Speaking as someone who spent three decades in counterintelligence and national security work, I can state unequivocally that I never heard or read the term “collusion” once during my entire career.  Neither NCIS nor any other federal law enforcement agency chartered to conduct espionage investigations, such as the FBI, have ever had a case category of “collusion” in their counterintelligence or national security directorates.  The term has never been used because it doesn’t apply to counterintelligence cases.

 

Black’s Law Dictionary defines collusion as “A deceitful agreement or compact between two or more persons, for the one party to bring an action against the other for some evil purpose, as to defraud a third party of his right.”  Collusion is a term most commonly associated with anti-trust cases, or white-collar crime. 

 

Yet, some politician or pundit who was seeking a pernicious label to attach to President Trump’s presidential campaign had an epiphany.  Their internal label maker searched their databanks and found a term that sounded opaquely ominous and vaguely similar to a real national security offense - conspiracy – a term that would apply if a person conspired with others to provide US defense information to a hostile foreign power or worse, to give aid and comfort to the enemy. “Collusion” sounds downright menacing while still being sufficiently vague so that it can be misused with impunity.

 

And so it began.  Collusion!  That vile label was soon hurled daily and usually hourly as enemies of President Trump found their word-weapon of choice.

 

Sadly, no push back from the opposition, and those in the law enforcement, counterintelligence, and legal communities continued to use the label for nearly two years.
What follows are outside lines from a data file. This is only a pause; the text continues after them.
Relaxed structures from a DFT study of these cases:
- a layer of atomic O on the Al/Rh-terminated RhAl(110) surface; 5.3 O atoms/nm²
- subsurface interstitial O under the Al/Rh-terminated RhAl(110) surface
- inward diffusion of O at the Al/Rh-terminated RhAl(110) surface
- outward diffusion of O at the Al/Rh-terminated RhAl(110) surface
- the transition state for diffusion of O into the Al/Rh-terminated RhAl(110) surface

They can include metastable forms, forms that only their symmetry keeps from distorting, and reference structures, such as a clean host or a free molecule. Many lattices were held, and may come from another functional. Learned potentials proposed many of the starting structures, and made any amorphous part.

A slab (36 Al, 4 O and 36 Rh atoms), relaxed in rev-vdW-DF2 with the first 24 atoms held:
76
Lattice="8.9631 0 0 -2.9877 8.4505 0 0 0 24.1" pbc="T T F"
Rh 4.482 0 5.5
Al 1.992 0.704 5.5
Rh -0.498 1.408 5.5
Al 5.975 2.113 5.5
Rh 3.486 2.817 5.5
Al 0.996 3.521 5.5
Rh -1.494 4.225 5.5
Al 4.979 4.929 5.5
Rh 2.49 5.634 5.5
Al 0 6.338 5.5
Rh -2.49 7.042 5.5
Al 3.984 7.746 5.5
Al 0 0 7.613
Rh 6.473 0.704 7.613
Al 3.984 1.408 7.613
Rh 1.494 2.113 7.613
Al -0.996 2.817 7.613
Rh 5.477 3.521 7.613
Al 2.988 4.225 7.613
Rh 0.498 4.929 7.613
Al -1.992 5.634 7.613
Rh 4.482 6.338 7.613
Al 1.992 7.042 7.613
Rh -0.498 7.746 7.613
Al 1.989 0.706 9.717
Rh -0.493 1.41 9.722
Al 5.974 2.113 9.704
Rh 3.481 2.814 9.717
Al 0.995 3.52 9.716
Rh 7.468 4.225 9.724
Al 4.98 4.928 9.706
Rh 2.489 5.633 9.718
Al -0.001 6.334 9.716
Rh -2.487 7.042 9.726
Al 3.984 7.748 9.703
Rh 1.489 8.449 9.716
Rh 6.462 0.705 11.79
Al 3.979 1.402 11.849
Rh 1.492 2.118 11.836
Al -0.995 2.817 11.848
Rh 5.468 3.511 11.8
Al 2.989 4.221 11.838
Rh 0.502 4.922 11.827
Rh 4.478 6.338 11.806
Al 1.982 7.048 11.838
Rh -0.496 7.746 11.822
Al 5.976 8.443 11.848
Al 6.968 5.637 11.853
Rh 8.439 1.342 13.869
Rh 3.496 2.826 13.892
Rh 7.409 4.258 13.885
Al 4.975 4.941 13.92
Rh 2.491 5.638 13.882
Rh -2.485 7.046 13.931
Al 3.977 7.724 13.904
Rh 1.49 8.44 13.925
Al 2 0.698 13.968
Al 5.944 2.105 13.958
Al 1.014 3.521 13.997
Al -0.008 6.349 13.953
O -0.172 3.096 15.423
Rh 6.489 0.653 15.883
Rh 5.359 3.511 15.93
Rh 4.479 6.356 15.911
Rh 1.797 2.101 15.996
Rh 0.678 5.123 15.981
Rh -0.613 7.697 15.98
Al 3.037 4.292 16.117
Al 4.073 1.369 16.345
Al 6.932 5.668 16.274
Al 2.027 7.085 16.324
Al -2.944 8.414 16.289
Al 7.643 2.713 16.731
O 1.169 8.312 17.322
O 8.197 1.161 17.352
O 7.095 4.254 17.368

A slab (36 Al, 4 O and 36 Rh atoms), relaxed in rev-vdW-DF2 with the first 24 atoms held:
76
Lattice="8.9631 0 0 -2.9877 8.4505 0 0 0 24.1" pbc="T T F"
Rh 4.482 0 5.5
Al 1.992 0.704 5.5
Rh -0.498 1.408 5.5
Al 5.975 2.113 5.5
Rh 3.486 2.817 5.5
Al 0.996 3.521 5.5
Rh -1.494 4.225 5.5
Al 4.979 4.929 5.5
Rh 2.49 5.634 5.5
Al 0 6.338 5.5
Rh -2.49 7.042 5.5
Al 3.984 7.746 5.5
Al 0 0 7.613
Rh 6.473 0.704 7.613
Al 3.984 1.408 7.613
Rh 1.494 2.113 7.613
Al -0.996 2.817 7.613
Rh 5.477 3.521 7.613
Al 2.988 4.225 7.613
Rh 0.498 4.929 7.613
Al -1.992 5.634 7.613
Rh 4.482 6.338 7.613
Al 1.992 7.042 7.613
Rh -0.498 7.746 7.613
Rh 4.478 0 9.713
Al 1.987 0.699 9.713
Rh -0.494 1.409 9.724
Al 5.979 2.115 9.703
Rh 3.481 2.815 9.714
Al 0.992 3.52 9.712
Rh -1.494 4.226 9.727
Al 4.984 4.93 9.709
Rh 2.492 5.634 9.714
Al -0.006 6.339 9.712
Rh -2.489 7.042 9.729
Al 3.989 7.747 9.707
Rh 6.475 0.711 11.792
Al 3.978 1.401 11.826
Rh 1.489 2.109 11.814
Rh 5.48 3.517 11.804
Al 2.989 4.223 11.837
Rh 0.497 4.932 11.806
Rh 4.484 6.339 11.811
Al 1.985 7.049 11.822
Rh -0.502 7.743 11.825
Al 0 0.003 11.882
Al -0.995 2.819 11.872
Al -1.989 5.629 11.881
Al 5.976 2.116 13.944
Rh 3.493 2.792 13.868
Al 0.99 3.516 13.917
Al 4.983 4.924 13.933
Rh 2.476 5.662 13.868
Rh 6.462 7.034 13.942
Al 3.98 7.749 13.909
Rh 1.48 8.445 13.889
Al 1.975 0.701 13.984
Rh -0.497 1.41 13.951
Rh -1.494 4.229 13.955
Al -0.018 6.33 13.976
Rh 6.436 0.672 15.867
Rh 5.347 3.456 15.916
Rh 4.481 6.374 15.897
Rh 1.629 2.242 15.953
Al 3.086 4.295 16.041
Rh 0.671 4.911 15.95
Rh -0.678 7.665 15.975
Al 3.955 1.367 16.198
Al 1.969 7.043 16.167
Al 0.006 0.097 16.298
Al 6.973 5.54 16.299
Al 7.772 2.746 17.129
O 1.173 8.312 17.183
O 0.434 3.334 17.306
O 7.877 1.006 17.428
O 6.735 4.139 17.436

A slab (36 Al, 4 O and 36 Rh atoms), relaxed in rev-vdW-DF2 with the first 24 atoms held:
76
Lattice="8.9631 0 0 -2.9877 8.4505 0 0 0 24.1" pbc="T T F"
Rh 4.482 0 5.5
Al 1.992 0.704 5.5
Rh -0.498 1.408 5.5
Al 5.975 2.113 5.5
Rh 3.486 2.817 5.5
Al 0.996 3.521 5.5
Rh -1.494 4.225 5.5
Al 4.979 4.929 5.5
Rh 2.49 5.634 5.5
Al 0 6.338 5.5
Rh -2.49 7.042 5.5
Al 3.984 7.746 5.5
Al 0 0 7.613
Rh 6.473 0.704 7.613
Al 3.984 1.408 7.613
Rh 1.494 2.113 7.613
Al -0.996 2.817 7.613
Rh 5.477 3.521 7.613
Al 2.988 4.225 7.613
Rh 0.498 4.929 7.613
Al -1.992 5.634 7.613
Rh 4.482 6.338 7.613
Al 1.992 7.042 7.613
Rh -0.498 7.746 7.613
Rh 4.471 0.011 9.727
Al 1.977 0.7 9.739
Rh 8.457 1.4 9.737
Al 5.968 2.118 9.724
Rh 3.479 2.803 9.735
Al 1.002 3.494 9.667
Rh 7.444 4.216 9.741
Al 4.981 4.922 9.725
Rh 2.538 5.649 9.663
Al -0.01 6.364 9.665
Rh 6.467 7.045 9.738
Al 3.983 7.747 9.718
Rh 0.644 4.985 11.556
Rh 6.448 0.7 11.828
Rh 4.474 6.337 11.838
Al 2 7.067 11.847
Rh -0.513 7.713 11.848
Al 8.951 0.001 11.911
Al 3.947 1.396 11.874
Rh 1.454 2.126 11.851
Al 7.94 2.808 11.886
Rh 5.47 3.51 11.863
Al 3.005 4.211 11.864
Al 6.947 5.615 11.887
O -0.098 4.719 13.438
Rh 2.493 5.661 13.928
Al 1.915 0.671 14.004
Rh 8.391 1.417 13.985
Al 5.861 2.053 14.002
Rh 3.417 2.784 13.959
Al 4.867 4.906 14.021
Rh 6.427 6.979 13.961
Al 3.961 7.734 13.978
Rh 1.442 8.424 13.957
Al 0.993 3.436 14.102
Al -0.043 6.406 14.096
Rh 7.142 4.083 14.305
Rh 6.418 0.681 15.939
Rh 1.546 2.101 16.037
Rh 4.469 6.351 16.004
Rh -0.711 7.668 16.038
Rh 5.219 3.428 16.082
Rh 0.581 4.984 16.12
Al 2.918 4.243 16.183
Al 8.883 0.003 16.303
Al 3.882 1.329 16.303
Al 1.957 7.012 16.296
Al 7.938 2.888 16.549
Al 6.894 5.583 16.455
O 4.677 0.042 17.28
O -0.351 1.441 17.346
O 6.867 4.049 17.423

A slab (36 Al, 4 O and 36 Rh atoms), relaxed in rev-vdW-DF2 with the first 24 atoms held:
76
Lattice="8.9631 0 0 -2.9877 8.4505 0 0 0 24.1" pbc="T T F"
Rh 4.482 0 5.5
Al 1.992 0.704 5.5
Rh -0.498 1.408 5.5
Al 5.975 2.113 5.5
Rh 3.486 2.817 5.5
Al 0.996 3.521 5.5
Rh -1.494 4.225 5.5
Al 4.979 4.929 5.5
Rh 2.49 5.634 5.5
Al 0 6.338 5.5
Rh -2.49 7.042 5.5
Al 3.984 7.746 5.5
Al 0 0 7.613
Rh 6.473 0.704 7.613
Al 3.984 1.408 7.613
Rh 1.494 2.113 7.613
Al -0.996 2.817 7.613
Rh 5.477 3.521 7.613
Al 2.988 4.225 7.613
Rh 0.498 4.929 7.613
Al -1.992 5.634 7.613
Rh 4.482 6.338 7.613
Al 1.992 7.042 7.613
Rh -0.498 7.746 7.613
Al 1.991 0.704 9.717
Rh -0.49 1.41 9.722
Al 5.974 2.113 9.705
Rh 3.478 2.814 9.721
Al 0.998 3.522 9.719
Rh -1.49 4.226 9.723
Al 4.98 4.929 9.704
Rh 2.49 5.634 9.719
Al 0.001 6.337 9.717
Rh 6.47 7.042 9.719
Al 3.984 7.748 9.704
Rh 1.491 8.449 9.716
Rh 6.467 0.704 11.79
Al 3.981 1.404 11.847
Rh 1.494 2.116 11.847
Al -0.989 2.816 11.84
Rh 5.464 3.518 11.792
Al 2.998 4.226 11.85
Rh 0.512 4.926 11.837
Al -1.99 5.646 11.841
Rh 4.477 6.341 11.808
Al 1.983 7.045 11.844
Rh -0.504 7.745 11.812
Al -2.984 8.448 11.855
Rh 7.386 4.245 13.848
Rh 8.434 1.346 13.899
Al 5.96 2.096 13.939
Rh 3.515 2.814 13.925
Al 4.982 4.945 13.928
Rh 2.508 5.653 13.914
Rh -2.478 7.045 13.912
Al 3.994 7.74 13.918
Rh 1.471 8.435 13.898
Al 1.996 0.713 13.984
Al 1.09 3.543 13.964
Al 0.002 6.332 13.984
O -0.166 3.226 15.26
Rh 6.496 0.687 15.881
Rh 5.438 3.509 15.917
Rh 4.532 6.373 15.931
Rh -0.619 7.695 15.961
Rh 1.788 2.119 16.051
Al 3.106 4.274 16.143
Rh 0.752 5.133 16.071
Al -0.012 0.033 16.341
Al 4.049 1.435 16.312
Al 6.96 5.653 16.292
Al 2.08 7.069 16.348
Al 7.846 2.622 16.698
O 4.798 0.125 17.279
O 7.196 4.171 17.277
O 0.121 1.517 17.379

Today, the public is misinformed, and the multiple congressional and federal investigations that were charged with finding evidence of “collusion” by President Trump or his staff have failed to produce any concrete evidence for a crime that doesn’t technically exist.

 

A word of advice about real conspiracy with a hostile foreign power: When Russian intelligence  has successfully recruited a high-value target such as a presidential candidate or a senior member of their staff, they’ll move mountains to keep it a secret.

 

Implications of labels for Christians:  Members of the Christian faith are far from immune from the scourge of labelization.  On the contrary, since open season has been declared on anything Christian, pejorative labels have become a regular staple in the arsenal of weapons used by secular activists against followers of Christ.

 

One of the more common labels is a hater or one who spews hate.  Christians who strive to obey God and His commands are smeared for acknowledging that His inspired word does spell out certain actions that are prohibited.  While the pressure to conform to today’s secular progressive world is great, I urge you to gently and respectfully push back.

 

Why do people use labels?  The short answer is because they can and it’s easy.  The longer explanation is that our society is devolving into a culture where humility is considered a weakness – no longer a strength.  The days of carefully listening to an opponent and acknowledging their valid points and diplomatically countering any misstatement of facts are essentially over.  People no longer seem to be able to agree to disagree amicably.  The opponent is simply shut down with a searing label, and if that doesn't work, a verbal filibuster is launched. 

 

What to do?  When a person attempts to smear or defame you with a label, you can remain calm and attempt to illuminate the issue and elevate the level of discussion.  If that fails and you find yourself the victim of a labelization attack, you can declare your personal space a “no label” zone.  Don’t respond with labels in conversations and challenge those who do.  If someone calls you a racist or an islamophobe or bigot or whatever, ask them to define the term and cite specific evidence to support their smear.  When challenged enough, some people might think twice before slinging out another label.   

 

We can fight back to discourage the use of labels if we’re strong and consistent.  We may not always succeed, but we can try.  Will you do your part?